_What the exercise asks:_ Please take the lines from the one holding "r2SCAN predicts that calcium" through the one holding "PBEsol+DMFT predicts that MoIr3Co2" in the data below and copy them exactly.

_Material provided:_
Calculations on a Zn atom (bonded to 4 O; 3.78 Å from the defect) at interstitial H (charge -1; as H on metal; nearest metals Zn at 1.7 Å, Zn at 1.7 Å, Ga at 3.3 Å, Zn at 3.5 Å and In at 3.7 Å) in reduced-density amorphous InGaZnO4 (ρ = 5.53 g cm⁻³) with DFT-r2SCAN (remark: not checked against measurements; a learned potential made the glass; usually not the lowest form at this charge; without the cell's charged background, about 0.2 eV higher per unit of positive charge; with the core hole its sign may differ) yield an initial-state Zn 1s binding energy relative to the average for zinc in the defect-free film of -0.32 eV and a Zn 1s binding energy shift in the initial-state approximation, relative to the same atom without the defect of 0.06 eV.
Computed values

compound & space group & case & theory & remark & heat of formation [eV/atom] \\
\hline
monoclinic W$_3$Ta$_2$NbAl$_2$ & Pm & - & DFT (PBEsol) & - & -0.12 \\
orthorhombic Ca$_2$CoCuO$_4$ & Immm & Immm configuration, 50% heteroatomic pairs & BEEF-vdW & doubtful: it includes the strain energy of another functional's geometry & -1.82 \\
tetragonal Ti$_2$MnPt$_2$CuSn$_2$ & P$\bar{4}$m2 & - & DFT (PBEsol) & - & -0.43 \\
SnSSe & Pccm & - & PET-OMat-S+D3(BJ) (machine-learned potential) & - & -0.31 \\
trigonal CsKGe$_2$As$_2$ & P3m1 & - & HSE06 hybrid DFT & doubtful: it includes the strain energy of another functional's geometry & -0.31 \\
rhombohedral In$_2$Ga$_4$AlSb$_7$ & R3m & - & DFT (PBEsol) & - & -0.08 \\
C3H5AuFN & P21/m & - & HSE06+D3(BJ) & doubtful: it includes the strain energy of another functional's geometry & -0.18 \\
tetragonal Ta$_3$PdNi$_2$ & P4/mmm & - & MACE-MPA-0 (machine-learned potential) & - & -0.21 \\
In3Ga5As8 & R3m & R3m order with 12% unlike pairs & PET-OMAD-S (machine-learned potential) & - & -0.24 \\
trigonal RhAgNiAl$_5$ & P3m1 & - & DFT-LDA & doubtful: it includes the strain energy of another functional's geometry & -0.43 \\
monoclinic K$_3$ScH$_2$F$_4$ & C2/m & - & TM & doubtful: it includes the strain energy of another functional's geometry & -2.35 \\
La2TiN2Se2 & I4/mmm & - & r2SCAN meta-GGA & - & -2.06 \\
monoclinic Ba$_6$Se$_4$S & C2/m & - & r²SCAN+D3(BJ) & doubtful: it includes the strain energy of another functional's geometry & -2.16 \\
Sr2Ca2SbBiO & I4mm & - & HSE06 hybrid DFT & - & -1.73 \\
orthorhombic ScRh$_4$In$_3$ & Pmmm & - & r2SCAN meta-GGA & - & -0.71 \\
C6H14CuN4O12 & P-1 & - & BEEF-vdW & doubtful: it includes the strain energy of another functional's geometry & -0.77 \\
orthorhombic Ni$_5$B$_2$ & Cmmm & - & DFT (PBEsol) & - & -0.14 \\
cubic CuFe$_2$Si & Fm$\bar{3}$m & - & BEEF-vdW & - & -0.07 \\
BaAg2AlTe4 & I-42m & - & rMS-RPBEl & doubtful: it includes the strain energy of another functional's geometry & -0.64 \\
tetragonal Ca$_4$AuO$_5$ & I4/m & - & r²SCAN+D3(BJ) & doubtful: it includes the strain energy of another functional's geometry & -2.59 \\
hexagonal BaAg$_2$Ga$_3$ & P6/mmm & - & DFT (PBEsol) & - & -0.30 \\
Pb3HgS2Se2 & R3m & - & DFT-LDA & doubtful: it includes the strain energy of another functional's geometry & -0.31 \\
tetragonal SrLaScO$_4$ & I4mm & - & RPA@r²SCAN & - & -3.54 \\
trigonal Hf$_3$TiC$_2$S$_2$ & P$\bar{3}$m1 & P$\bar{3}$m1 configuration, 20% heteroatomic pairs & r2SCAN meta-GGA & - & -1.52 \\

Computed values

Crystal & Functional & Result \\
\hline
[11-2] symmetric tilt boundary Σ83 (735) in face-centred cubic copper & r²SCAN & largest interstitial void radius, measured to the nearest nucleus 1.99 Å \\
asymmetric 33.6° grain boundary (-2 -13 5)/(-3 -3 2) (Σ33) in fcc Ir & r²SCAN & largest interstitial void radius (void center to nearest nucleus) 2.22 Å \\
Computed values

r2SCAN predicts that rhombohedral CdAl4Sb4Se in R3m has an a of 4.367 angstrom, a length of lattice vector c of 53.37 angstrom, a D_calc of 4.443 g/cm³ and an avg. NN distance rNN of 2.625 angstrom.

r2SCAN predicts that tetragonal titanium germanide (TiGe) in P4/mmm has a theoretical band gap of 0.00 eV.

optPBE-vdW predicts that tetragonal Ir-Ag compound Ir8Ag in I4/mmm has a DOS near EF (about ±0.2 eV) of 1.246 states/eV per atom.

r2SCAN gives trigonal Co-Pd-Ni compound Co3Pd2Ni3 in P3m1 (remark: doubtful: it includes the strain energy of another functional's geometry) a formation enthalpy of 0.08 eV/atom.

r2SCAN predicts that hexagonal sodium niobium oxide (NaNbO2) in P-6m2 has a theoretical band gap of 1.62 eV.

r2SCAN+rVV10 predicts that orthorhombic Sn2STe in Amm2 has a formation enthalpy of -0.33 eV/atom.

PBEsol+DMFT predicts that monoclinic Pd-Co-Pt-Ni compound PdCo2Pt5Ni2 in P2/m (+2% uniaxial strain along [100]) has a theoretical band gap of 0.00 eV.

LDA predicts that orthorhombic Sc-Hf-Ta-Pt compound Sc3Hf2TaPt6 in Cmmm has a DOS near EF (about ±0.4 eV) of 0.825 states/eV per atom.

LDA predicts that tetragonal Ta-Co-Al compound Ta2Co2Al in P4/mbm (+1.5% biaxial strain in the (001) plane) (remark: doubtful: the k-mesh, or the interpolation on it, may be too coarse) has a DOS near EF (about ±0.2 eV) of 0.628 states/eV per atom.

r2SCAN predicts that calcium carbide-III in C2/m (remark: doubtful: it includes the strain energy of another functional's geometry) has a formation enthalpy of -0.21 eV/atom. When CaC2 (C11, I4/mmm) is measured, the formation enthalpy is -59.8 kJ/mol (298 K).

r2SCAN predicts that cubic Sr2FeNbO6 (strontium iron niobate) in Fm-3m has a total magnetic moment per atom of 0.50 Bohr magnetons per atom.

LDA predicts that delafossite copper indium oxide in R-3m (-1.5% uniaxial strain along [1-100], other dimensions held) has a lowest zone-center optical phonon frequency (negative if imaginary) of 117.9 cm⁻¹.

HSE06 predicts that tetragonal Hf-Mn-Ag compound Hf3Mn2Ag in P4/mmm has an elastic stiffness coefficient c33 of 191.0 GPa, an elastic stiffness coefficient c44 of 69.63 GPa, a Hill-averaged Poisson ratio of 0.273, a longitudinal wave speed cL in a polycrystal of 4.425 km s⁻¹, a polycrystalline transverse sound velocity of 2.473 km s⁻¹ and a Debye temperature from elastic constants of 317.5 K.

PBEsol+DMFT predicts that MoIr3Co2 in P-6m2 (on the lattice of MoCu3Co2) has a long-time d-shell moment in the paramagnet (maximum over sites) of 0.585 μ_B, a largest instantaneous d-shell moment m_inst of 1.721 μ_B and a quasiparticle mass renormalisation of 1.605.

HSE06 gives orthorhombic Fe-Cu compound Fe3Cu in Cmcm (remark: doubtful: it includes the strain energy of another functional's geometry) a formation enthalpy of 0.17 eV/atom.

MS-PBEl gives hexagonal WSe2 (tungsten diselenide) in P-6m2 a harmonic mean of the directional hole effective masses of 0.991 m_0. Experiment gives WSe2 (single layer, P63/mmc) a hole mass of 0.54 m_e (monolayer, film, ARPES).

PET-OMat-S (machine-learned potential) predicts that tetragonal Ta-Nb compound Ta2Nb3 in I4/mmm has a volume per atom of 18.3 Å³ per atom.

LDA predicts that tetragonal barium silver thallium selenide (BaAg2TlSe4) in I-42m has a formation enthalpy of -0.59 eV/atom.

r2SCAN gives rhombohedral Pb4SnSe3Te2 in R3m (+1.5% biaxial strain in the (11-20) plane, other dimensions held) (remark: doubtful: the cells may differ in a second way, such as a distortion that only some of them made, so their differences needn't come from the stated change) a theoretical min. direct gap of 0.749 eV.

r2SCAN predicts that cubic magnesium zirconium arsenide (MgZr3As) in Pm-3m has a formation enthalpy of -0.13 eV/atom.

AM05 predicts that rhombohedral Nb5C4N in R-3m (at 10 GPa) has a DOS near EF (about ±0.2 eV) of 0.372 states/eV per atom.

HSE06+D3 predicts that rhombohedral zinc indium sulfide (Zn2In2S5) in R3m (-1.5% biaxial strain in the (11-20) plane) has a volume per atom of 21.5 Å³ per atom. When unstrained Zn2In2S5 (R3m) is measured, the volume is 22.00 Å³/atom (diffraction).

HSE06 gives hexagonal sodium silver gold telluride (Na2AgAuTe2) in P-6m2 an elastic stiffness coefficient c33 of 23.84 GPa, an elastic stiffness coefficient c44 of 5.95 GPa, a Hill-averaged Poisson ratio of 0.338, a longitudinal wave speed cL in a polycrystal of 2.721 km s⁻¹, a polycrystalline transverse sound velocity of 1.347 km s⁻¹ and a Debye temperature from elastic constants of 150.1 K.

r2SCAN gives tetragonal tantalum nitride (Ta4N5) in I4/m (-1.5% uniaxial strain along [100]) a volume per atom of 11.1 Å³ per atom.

...

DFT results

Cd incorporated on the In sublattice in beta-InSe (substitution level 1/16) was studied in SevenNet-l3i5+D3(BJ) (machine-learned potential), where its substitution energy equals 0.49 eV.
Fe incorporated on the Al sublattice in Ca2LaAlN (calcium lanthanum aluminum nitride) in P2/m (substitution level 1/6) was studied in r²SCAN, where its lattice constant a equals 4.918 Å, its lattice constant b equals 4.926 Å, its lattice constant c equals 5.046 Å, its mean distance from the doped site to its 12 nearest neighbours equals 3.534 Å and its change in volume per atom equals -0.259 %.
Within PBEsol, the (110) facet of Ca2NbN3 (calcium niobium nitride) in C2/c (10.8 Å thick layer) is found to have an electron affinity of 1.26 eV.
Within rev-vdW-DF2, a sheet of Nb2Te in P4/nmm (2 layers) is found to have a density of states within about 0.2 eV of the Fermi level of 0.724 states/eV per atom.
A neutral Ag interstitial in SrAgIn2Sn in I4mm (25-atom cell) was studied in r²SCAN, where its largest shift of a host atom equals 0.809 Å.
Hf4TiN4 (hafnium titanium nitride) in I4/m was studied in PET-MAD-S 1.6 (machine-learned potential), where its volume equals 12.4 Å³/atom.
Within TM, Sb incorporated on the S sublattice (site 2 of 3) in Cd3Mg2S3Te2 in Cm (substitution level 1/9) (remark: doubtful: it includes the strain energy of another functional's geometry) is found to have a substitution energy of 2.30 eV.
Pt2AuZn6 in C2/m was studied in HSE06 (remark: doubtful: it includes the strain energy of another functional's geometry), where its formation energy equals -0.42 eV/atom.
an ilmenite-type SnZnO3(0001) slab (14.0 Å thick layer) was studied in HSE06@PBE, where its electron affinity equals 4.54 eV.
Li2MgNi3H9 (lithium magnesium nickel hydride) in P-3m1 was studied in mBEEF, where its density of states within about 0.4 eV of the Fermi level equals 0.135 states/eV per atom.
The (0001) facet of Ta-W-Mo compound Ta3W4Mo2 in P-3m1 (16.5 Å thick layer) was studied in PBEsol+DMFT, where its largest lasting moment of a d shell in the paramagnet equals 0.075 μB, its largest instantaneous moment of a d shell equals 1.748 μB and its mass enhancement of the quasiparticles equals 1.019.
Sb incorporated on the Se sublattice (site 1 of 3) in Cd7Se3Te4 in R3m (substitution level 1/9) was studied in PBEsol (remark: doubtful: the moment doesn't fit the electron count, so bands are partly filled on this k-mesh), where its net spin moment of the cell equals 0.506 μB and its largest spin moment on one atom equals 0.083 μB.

...

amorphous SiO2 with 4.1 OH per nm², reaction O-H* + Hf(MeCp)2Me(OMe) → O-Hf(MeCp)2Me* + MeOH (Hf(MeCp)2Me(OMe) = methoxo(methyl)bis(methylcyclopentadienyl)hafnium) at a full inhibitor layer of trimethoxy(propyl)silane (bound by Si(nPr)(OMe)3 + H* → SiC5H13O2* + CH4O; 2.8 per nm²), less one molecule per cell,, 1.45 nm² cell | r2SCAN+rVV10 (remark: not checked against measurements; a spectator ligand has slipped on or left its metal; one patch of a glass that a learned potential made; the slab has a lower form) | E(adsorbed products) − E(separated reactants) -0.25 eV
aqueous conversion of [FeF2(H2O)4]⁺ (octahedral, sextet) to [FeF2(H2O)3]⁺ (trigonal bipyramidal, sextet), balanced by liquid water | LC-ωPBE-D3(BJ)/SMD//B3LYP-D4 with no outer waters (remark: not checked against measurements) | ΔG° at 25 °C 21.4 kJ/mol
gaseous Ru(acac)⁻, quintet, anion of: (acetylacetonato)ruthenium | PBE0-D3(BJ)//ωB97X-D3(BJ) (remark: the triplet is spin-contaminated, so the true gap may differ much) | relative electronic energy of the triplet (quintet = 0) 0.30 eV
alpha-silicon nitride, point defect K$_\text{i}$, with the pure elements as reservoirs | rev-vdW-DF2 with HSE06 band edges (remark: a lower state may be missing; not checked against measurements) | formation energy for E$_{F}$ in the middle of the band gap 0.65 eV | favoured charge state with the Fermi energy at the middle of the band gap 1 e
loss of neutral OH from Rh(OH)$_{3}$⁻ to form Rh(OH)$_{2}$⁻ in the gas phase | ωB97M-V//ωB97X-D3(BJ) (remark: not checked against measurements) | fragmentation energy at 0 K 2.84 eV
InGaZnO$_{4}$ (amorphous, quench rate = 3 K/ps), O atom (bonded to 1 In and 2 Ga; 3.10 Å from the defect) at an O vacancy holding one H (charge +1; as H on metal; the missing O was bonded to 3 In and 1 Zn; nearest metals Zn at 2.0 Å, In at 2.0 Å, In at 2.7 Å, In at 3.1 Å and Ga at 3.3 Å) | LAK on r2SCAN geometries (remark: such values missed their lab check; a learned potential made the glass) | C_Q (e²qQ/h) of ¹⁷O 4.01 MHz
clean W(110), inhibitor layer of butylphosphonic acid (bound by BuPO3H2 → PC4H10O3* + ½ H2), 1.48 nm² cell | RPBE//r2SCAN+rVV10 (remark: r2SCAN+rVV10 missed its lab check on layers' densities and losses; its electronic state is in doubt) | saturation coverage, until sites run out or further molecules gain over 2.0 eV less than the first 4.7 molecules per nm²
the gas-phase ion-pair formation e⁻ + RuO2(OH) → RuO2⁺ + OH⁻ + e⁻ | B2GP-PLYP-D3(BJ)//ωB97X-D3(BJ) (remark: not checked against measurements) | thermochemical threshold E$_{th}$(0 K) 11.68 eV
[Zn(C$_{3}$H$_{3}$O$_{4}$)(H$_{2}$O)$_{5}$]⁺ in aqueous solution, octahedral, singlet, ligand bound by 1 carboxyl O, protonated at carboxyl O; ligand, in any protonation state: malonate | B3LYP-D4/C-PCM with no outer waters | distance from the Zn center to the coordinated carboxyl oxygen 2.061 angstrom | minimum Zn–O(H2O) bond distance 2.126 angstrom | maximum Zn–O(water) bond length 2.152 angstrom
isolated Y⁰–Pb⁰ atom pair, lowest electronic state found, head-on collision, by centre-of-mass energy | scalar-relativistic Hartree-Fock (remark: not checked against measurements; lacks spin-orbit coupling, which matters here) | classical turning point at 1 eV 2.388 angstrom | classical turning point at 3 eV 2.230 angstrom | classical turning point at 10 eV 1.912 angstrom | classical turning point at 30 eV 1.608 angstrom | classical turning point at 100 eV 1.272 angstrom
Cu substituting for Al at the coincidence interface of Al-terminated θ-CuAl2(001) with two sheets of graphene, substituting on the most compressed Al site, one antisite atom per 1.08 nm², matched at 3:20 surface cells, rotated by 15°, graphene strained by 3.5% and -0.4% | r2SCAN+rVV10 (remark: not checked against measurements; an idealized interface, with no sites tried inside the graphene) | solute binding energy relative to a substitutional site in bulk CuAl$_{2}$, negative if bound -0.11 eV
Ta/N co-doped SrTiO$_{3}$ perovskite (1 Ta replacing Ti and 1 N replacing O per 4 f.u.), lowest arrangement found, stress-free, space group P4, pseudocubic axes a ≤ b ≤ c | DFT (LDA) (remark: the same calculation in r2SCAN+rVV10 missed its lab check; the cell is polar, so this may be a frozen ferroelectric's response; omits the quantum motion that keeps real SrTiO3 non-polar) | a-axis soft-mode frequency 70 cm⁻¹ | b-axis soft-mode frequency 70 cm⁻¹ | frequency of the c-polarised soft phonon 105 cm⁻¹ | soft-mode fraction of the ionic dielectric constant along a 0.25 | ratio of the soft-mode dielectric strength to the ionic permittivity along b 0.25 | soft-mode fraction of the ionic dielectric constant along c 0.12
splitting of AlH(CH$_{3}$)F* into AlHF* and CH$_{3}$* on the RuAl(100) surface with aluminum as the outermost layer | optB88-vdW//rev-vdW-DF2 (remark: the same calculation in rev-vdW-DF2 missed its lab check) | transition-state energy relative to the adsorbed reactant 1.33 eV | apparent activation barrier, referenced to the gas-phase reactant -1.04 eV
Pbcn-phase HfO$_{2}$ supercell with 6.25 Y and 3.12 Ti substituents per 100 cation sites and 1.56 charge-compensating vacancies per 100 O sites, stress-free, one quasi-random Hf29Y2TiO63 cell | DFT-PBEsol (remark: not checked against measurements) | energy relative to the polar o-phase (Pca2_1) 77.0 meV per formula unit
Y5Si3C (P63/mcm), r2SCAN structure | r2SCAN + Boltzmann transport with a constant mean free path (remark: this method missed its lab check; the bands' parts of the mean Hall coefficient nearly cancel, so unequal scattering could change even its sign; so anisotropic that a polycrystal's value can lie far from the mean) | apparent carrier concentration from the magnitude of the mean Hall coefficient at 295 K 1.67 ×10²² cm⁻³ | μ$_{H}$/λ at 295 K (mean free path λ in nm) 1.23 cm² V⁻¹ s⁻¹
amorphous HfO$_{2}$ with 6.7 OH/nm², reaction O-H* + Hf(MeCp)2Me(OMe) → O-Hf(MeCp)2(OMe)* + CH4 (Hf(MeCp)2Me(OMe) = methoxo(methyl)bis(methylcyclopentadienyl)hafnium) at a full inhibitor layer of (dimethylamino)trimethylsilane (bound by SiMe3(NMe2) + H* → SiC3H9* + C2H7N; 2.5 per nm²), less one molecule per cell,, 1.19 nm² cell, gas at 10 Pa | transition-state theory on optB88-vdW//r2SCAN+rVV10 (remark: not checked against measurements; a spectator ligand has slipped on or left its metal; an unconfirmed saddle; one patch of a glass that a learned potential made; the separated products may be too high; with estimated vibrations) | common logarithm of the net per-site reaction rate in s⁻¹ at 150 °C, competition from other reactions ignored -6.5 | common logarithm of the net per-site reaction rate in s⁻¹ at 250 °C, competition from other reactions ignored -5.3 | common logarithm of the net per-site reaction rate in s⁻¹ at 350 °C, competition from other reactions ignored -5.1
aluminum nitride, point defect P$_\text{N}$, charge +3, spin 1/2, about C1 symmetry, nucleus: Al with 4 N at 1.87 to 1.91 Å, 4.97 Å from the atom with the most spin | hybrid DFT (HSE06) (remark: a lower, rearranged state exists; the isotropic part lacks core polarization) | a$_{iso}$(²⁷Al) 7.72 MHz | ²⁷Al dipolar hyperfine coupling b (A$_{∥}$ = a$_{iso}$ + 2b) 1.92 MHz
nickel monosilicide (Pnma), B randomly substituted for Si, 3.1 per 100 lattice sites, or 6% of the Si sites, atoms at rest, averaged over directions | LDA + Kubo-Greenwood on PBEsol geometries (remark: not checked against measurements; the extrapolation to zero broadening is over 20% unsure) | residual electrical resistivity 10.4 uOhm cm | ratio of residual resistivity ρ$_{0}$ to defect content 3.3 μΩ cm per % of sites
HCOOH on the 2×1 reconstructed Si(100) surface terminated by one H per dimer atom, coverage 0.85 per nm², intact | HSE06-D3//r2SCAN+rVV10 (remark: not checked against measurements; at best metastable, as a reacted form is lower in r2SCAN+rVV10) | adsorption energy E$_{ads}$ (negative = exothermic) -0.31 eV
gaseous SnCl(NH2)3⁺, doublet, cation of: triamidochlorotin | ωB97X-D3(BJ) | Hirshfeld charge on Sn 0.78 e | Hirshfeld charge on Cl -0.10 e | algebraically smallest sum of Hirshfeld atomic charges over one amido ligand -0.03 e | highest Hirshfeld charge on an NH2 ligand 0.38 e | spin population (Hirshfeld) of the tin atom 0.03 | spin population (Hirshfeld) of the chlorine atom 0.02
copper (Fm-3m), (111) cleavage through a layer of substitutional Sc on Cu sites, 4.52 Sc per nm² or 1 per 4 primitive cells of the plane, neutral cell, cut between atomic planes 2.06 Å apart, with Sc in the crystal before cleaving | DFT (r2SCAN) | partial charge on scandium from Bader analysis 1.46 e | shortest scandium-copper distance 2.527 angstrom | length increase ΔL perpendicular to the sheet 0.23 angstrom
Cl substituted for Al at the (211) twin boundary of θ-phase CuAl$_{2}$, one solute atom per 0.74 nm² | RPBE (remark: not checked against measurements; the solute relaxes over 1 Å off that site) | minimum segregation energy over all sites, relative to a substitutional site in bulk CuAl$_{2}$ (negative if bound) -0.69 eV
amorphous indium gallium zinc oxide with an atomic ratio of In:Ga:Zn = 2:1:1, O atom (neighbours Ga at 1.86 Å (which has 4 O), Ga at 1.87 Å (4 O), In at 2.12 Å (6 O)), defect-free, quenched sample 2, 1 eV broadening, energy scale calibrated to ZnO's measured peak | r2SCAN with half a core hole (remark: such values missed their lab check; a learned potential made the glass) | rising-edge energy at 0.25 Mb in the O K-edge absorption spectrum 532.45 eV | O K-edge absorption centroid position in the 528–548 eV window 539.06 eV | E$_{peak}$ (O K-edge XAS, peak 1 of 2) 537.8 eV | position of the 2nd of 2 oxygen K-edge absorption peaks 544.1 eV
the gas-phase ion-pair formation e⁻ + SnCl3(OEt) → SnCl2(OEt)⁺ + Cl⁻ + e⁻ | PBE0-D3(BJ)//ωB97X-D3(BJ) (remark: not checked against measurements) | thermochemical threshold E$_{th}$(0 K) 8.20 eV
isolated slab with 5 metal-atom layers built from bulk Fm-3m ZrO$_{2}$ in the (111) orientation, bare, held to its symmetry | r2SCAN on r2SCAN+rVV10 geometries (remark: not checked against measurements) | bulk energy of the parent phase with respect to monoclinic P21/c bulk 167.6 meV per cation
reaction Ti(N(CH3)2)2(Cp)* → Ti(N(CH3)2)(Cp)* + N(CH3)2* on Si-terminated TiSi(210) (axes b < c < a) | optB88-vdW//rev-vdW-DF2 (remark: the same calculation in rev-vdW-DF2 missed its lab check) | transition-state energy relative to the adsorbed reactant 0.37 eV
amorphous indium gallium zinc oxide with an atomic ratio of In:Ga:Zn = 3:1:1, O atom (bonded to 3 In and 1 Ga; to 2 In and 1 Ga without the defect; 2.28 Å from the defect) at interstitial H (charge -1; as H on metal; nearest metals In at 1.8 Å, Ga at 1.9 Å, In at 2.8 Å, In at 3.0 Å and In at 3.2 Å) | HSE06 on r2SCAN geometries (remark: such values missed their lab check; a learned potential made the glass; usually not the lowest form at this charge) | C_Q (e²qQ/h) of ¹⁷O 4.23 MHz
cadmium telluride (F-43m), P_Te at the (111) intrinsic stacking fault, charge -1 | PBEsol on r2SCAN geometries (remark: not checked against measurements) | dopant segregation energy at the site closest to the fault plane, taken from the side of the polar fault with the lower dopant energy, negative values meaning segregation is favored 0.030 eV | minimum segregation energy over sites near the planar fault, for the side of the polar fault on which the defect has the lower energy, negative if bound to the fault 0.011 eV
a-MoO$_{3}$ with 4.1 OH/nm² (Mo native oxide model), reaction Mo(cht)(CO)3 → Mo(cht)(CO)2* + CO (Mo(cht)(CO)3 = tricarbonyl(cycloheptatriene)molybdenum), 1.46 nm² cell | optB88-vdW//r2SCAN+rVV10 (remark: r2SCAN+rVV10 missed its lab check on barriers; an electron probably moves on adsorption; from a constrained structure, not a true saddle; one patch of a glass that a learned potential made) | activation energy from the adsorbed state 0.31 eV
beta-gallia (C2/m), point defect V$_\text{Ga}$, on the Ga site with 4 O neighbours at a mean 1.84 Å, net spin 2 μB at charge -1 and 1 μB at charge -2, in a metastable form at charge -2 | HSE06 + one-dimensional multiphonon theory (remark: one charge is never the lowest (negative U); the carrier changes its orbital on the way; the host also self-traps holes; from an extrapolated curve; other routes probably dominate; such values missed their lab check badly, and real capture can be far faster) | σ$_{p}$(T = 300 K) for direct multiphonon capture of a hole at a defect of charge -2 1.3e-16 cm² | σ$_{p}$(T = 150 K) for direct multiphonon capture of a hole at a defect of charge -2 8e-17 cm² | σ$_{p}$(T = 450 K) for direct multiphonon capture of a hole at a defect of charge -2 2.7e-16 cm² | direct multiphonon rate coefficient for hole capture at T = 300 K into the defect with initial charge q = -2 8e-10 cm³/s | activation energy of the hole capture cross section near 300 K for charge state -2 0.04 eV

_Output of the exercise:_
r2SCAN predicts that calcium carbide-III in C2/m (remark: doubtful: it includes the strain energy of another functional's geometry) has a formation enthalpy of -0.21 eV/atom. When CaC2 (C11, I4/mmm) is measured, the formation enthalpy is -59.8 kJ/mol (298 K).

r2SCAN predicts that cubic Sr2FeNbO6 (strontium iron niobate) in Fm-3m has a total magnetic moment per atom of 0.50 Bohr magnetons per atom.

LDA predicts that delafossite copper indium oxide in R-3m (-1.5% uniaxial strain along [1-100], other dimensions held) has a lowest zone-center optical phonon frequency (negative if imaginary) of 117.9 cm⁻¹.

HSE06 predicts that tetragonal Hf-Mn-Ag compound Hf3Mn2Ag in P4/mmm has an elastic stiffness coefficient c33 of 191.0 GPa, an elastic stiffness coefficient c44 of 69.63 GPa, a Hill-averaged Poisson ratio of 0.273, a longitudinal wave speed cL in a polycrystal of 4.425 km s⁻¹, a polycrystalline transverse sound velocity of 2.473 km s⁻¹ and a Debye temperature from elastic constants of 317.5 K.

PBEsol+DMFT predicts that MoIr3Co2 in P-6m2 (on the lattice of MoCu3Co2) has a long-time d-shell moment in the paramagnet (maximum over sites) of 0.585 μ_B, a largest instantaneous d-shell moment m_inst of 1.721 μ_B and a quasiparticle mass renormalisation of 1.605.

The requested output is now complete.